• **Excerpted text**
::::

On Wed, Jan 25, 2017 at 2:02 PM, Jonathan Tan <jonathantanmy@google.com> wrote:
> Hello everyone - this is a proposal for a protocol change to allow the
> fetch-pack/upload-pack to converse in terms of ref names (globs
> allowed), and also an implementation of the server (upload-pack) and
> fetch-from-HTTP client (fetch-pack invoked through fetch).
>
> Negotiation currently happens by upload-pack initially sending a list of
> refs with names and SHA-1 hashes, and then several request/response
> pairs in which the request from fetch-pack consists of SHA-1 hashes
> (selected from the initial list). Allowing the request to consist of
> names instead of SHA-1 hashes increases tolerance to refs changing
> (due to time, and due to having load-balanced servers without strong
> consistency), and is a step towards eliminating the need for the server
> to send the list of refs first (possibly improving performance).
>
> The protocol is extended by allowing fetch-pack to send
> "want-ref <name>", where <name> is a full name (refs/...) [1], possibly
> including glob characters. Upload-pack will inform the client of the
> refs actually matched by sending "wanted-ref <SHA-1> <name>" before
> sending the last ACK or NAK.

I have reviewed the patches and think they are a good idea,
cc'ing Jeff who you linked to and who had some ideas about the protocol as well.

Stefan

^ permalink raw reply	[flat|nested] 7+ messages in thread

* Re: [RFC 00/14] Allow fetch-pack to send ref names (globs allowed)
  2017-01-25 22:02 Jonathan Tan
  2017-01-26 22:15 ` Stefan Beller
@ 2017-01-26 23:00 ` Jeff King
  2017-01-27  0:26   ` Jonathan Tan
  2017-02-07 23:53 ` Jonathan Tan
  2 siblings, 1 reply; 7+ messages in thread
From: Jeff King @ 2017-01-26 23:00 UTC (permalink / raw)
  To: Jonathan Tan; +Cc: git

On Wed, Jan 25, 2017 at 02:02:53PM -0800, Jonathan Tan wrote:

> Negotiation currently happens by upload-pack initially sending a list of
> refs with names and SHA-1 hashes, and then several request/response
> pairs in which the request from fetch-pack consists of SHA-1 hashes
> (selected from the initial list). Allowing the request to consist of
> names instead of SHA-1 hashes increases tolerance to refs changing
> (due to time, and due to having load-balanced servers without strong
> consistency),

Interesting. My big question is: what happens when a ref _does_ change?
How does the client handle this?

The existing uploadpack.allowReachableSHA1InWant is there to work around
the problem that an http client may get a ref advertisement in one step,
and then come back later to do the want/have negotiation, at which point
the server has moved on (or maybe it's even a different server). There
the client says "I want sha1 X", and the server needs to say "well, X
isn't my tip now, but it's still acceptable for you to fetch".

But this seems to go in the opposite direction. After the advertisement,
the client decides "OK, I want to fetch refs/heads/master which is at
SHA1 X". It connects to the server and says "I want refs/heads/master".
Let's say the server has moved its version of the ref to SHA1 Y.

What happens? I think the server will say "wanted-ref master Y". Does
the client just decide to use "Y" then?  How does that interact with any
decisions the client might have made about X? I guess things like
fast-forwards have to be decided after we fetch the objects anyway
(since we cannot compute them until we get the pack), so maybe there
aren't any such decisions. I haven't checked.

::::

• **What needs to be done**
According to the mailing-list thread on letting fetch-pack send ref names, what does upload-pack send before the last ACK or NAK to tell the client which refs were actually matched?

::::

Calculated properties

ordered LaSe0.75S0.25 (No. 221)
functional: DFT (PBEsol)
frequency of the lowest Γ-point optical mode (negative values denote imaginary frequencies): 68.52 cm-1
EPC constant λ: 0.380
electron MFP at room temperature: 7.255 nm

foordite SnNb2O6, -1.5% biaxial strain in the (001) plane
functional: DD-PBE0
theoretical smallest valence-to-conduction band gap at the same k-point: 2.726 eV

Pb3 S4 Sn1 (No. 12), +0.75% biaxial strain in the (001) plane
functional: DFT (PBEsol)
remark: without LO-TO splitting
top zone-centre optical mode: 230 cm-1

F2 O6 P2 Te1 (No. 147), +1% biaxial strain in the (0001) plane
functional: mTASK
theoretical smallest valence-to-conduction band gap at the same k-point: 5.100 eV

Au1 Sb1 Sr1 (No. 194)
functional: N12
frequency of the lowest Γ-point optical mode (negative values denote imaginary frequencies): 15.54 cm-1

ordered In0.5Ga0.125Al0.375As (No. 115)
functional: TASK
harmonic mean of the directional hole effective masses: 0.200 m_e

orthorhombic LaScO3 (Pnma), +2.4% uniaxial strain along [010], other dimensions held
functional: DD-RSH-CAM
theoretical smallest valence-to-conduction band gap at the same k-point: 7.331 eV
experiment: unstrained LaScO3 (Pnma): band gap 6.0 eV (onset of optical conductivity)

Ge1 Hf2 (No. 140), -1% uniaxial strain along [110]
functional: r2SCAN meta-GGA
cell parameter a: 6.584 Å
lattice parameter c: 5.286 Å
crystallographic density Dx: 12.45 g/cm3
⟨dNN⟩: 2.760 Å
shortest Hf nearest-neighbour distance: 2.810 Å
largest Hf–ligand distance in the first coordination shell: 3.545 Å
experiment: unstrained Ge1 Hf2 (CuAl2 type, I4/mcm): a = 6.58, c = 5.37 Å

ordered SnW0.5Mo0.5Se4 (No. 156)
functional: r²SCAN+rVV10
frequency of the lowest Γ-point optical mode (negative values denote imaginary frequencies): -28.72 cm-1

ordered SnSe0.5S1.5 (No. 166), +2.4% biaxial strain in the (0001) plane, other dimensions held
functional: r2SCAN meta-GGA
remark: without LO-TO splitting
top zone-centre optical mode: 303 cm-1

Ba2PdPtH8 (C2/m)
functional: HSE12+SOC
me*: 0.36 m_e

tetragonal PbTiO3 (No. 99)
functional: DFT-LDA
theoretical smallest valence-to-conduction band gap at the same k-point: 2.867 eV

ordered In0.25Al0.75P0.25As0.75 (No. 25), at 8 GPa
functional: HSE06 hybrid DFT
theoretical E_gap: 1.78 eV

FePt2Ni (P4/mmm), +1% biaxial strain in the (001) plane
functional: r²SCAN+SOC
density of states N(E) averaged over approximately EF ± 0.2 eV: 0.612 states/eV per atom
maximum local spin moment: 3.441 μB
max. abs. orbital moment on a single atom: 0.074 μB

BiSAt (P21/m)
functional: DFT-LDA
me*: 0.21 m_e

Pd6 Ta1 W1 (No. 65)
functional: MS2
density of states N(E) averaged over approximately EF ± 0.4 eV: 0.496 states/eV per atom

::::

• **Result of the task**
"wanted-ref <SHA-1> <name>"